Why doesn’t the KJV use the word show instead of the not-sure-how-to-pronounce shew? (For the record, shew is only pronounced as "shoe" in America; the English sound is actually the same as show: sho.) Why do most Bibles say “showbread” and yours says “shewbread”? William Shakespeare used both show and shew in his plays—before the KJV was published. Both words were available, and yet, the KJV translators never used show, not once.
Perhaps you tossed and turned all night, wondering about these deep questions? (!) Well, I have an idea. Essentially the theory is that show is not as easily defined as shew, and to use it in biblical text would add ambiguity to the meaning of the text. Simply put, shew is more definite and consistent than show.

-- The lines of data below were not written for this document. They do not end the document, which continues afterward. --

SevenNet-l3i5+D3(BJ) (machine-learned potential) predicts that BaCa2GaO4F (I4/mcm, tetragonal) has a formation energy of -2.92 eV atom⁻¹.
r2SCAN predicts that KCd2InS4 (I-42m, tetragonal) (remark: doubtful: it relaxed to a cell whose proportions differ from the given one's by over 8%) has a formation energy of -0.90 eV atom⁻¹.
PBEsol gives Ba2CaReO6 (I4/m, tetragonal) a formation energy of -2.63 eV atom⁻¹.
HSE06 gives La2Pd4Al3Si (P-4m2, tetragonal) (remark: doubtful: it includes the strain energy of another functional's geometry) a formation energy of -1.01 eV atom⁻¹.
r2SCAN predicts that TaMo3Ir2Co2 (Fmm2) has a formation energy of -0.13 eV atom⁻¹.
SCAN predicts that Pd7Sn (Fm-3m, cubic) (remark: doubtful: it includes the strain energy of another functional's geometry) has a formation energy of -0.26 eV atom⁻¹.
SevenNet-l3i5 (machine-learned potential) predicts that LaAlSe3 (Pm-3m) has a formation energy of -1.16 eV atom⁻¹.
PET-OMat-S (machine-learned potential) gives Pt3Au7 (Amm2, orthorhombic) a formation energy of 0.02 eV atom⁻¹.
r2SCAN predicts that Ga5Te6 (C2/m, monoclinic) has a formation energy of -0.23 eV atom⁻¹.
r2SCAN gives CdMnS2 (Cm, monoclinic) a formation energy of -0.95 eV atom⁻¹.
vdW-DF-cx gives Mn2MoS2Se4 (P3m1) (remark: doubtful: it includes the strain energy of another functional's geometry) a formation energy of -0.59 eV atom⁻¹.
rev-vdW-DF2 gives HfZrTaSe6 (P3m1) a formation energy of -1.14 eV atom⁻¹.
PBEsol gives Fe4Ga5Si3 (C2, monoclinic) a formation energy of -0.11 eV atom⁻¹.
vdW-DF-C09 predicts that TaMn4Au (F-43m) (remark: doubtful: it includes the strain energy of another functional's geometry) has a formation energy of -0.05 eV atom⁻¹.
MS0 predicts that NaAlSiS4 (I-4) has a formation energy of -1.12 eV atom⁻¹.
r2SCAN gives MgPb3SnTe5 (R3m, rhombohedral) a formation energy of -0.54 eV atom⁻¹.
r2SCAN predicts that In4AlPSb4 (Imm2) has a formation energy of -0.25 eV atom⁻¹.
LDA gives SnPtS3Te (P3m1) a formation energy of -0.35 eV atom⁻¹.
PET-OMat-S (machine-learned potential) gives Mg3Cu2Cd2P4 (P-3m1, trigonal) a formation energy of -0.29 eV atom⁻¹.
r2SCAN predicts that Ni3In (I4/mmm, tetragonal) has a formation energy of -0.03 eV atom⁻¹. Experiment gives Ni3In (P63/mmc) a formation enthalpy of -46.93 kJ/mol (298.15 K, experimental value quoted from Schmid).
PET-MAD-S 1.6 (machine-learned potential) gives Ba2Ag3Se2P2 (I4/mmm, tetragonal) a formation energy of -0.71 eV atom⁻¹.
HSE06 predicts that MnAgCuAl (F-43m, cubic) (remark: doubtful: it includes the strain energy of another functional's geometry) has a formation energy of -0.09 eV atom⁻¹.
MS1 predicts that InMn2Rh3 (P4/mmm, tetragonal) (remark: doubtful: it includes the strain energy of another functional's geometry) has a formation energy of -0.40 eV atom⁻¹.
PET-OMat-S (machine-learned potential) gives Ca2PdIrIn (Pmmn, orthorhombic) (Pmmn ordering, 0% unlike pairs) a formation energy of -0.60 eV atom⁻¹.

Au2CaSr (Amm2)
functional: PET-OMat-S (machine-learned potential)
formation energy: -0.8 eV per atom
Formula	System	Method	Remark	Difference in mean electrostatic potential at the atomic sites (layer 2 minus layer 1, counted from the bottom) [mV]	Difference in mean electrostatic potential at the atomic sites (layer 3 minus layer 2, counted from the bottom) [mV]	Difference in mean electrostatic potential at the atomic sites (layer 4 minus layer 3, counted from the bottom) [mV]	Difference in mean electrostatic potential at the atomic sites (layer 5 minus layer 4, counted from the bottom) [mV]
5-layer stack of BN in Ab Bc Ca Ab Bc stacking	sites lettered from the bottom, anions in capitals	rev-vdW-DF2 with spin-orbit coupling	not checked against measurements	163.0	143.0	140.2	108.0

Shew is always a verb. To reveal something, to make something plain, open, clear. The shewbread (converted to a noun) was on top of the table, before the Lord, alway (Ex. 25:30). It was never bagged or tucked away. When the psalmist declared “I shewed before him my trouble” (Ps. 142:2) he was simply stating that he made his complaints open before the Lord. He revealed his trouble.
Show, as a verb, also means to reveal something, to make something obvious. But, unlike shew, the word show has many other definitions. As a noun, we hear “The show must go on” and “We have a great show tonight….” Entertainment. And more, if someone is a show-off or something is showy, we understand it’s about gaining attention, flashy. A show-boat’s actions cry out “hey, look at me.”
Now consider replacing shewbread with showbread… do you see 12 loaves, openly viewed and presented to the Lord, or do you see 12 loaves flashing with neon lights… “Look at me…”? In Micah 6:8, is God saying he has clearly revealed to us what is good, or is God saying He put on a captivating entertainment program for our good? I think shew is good choice.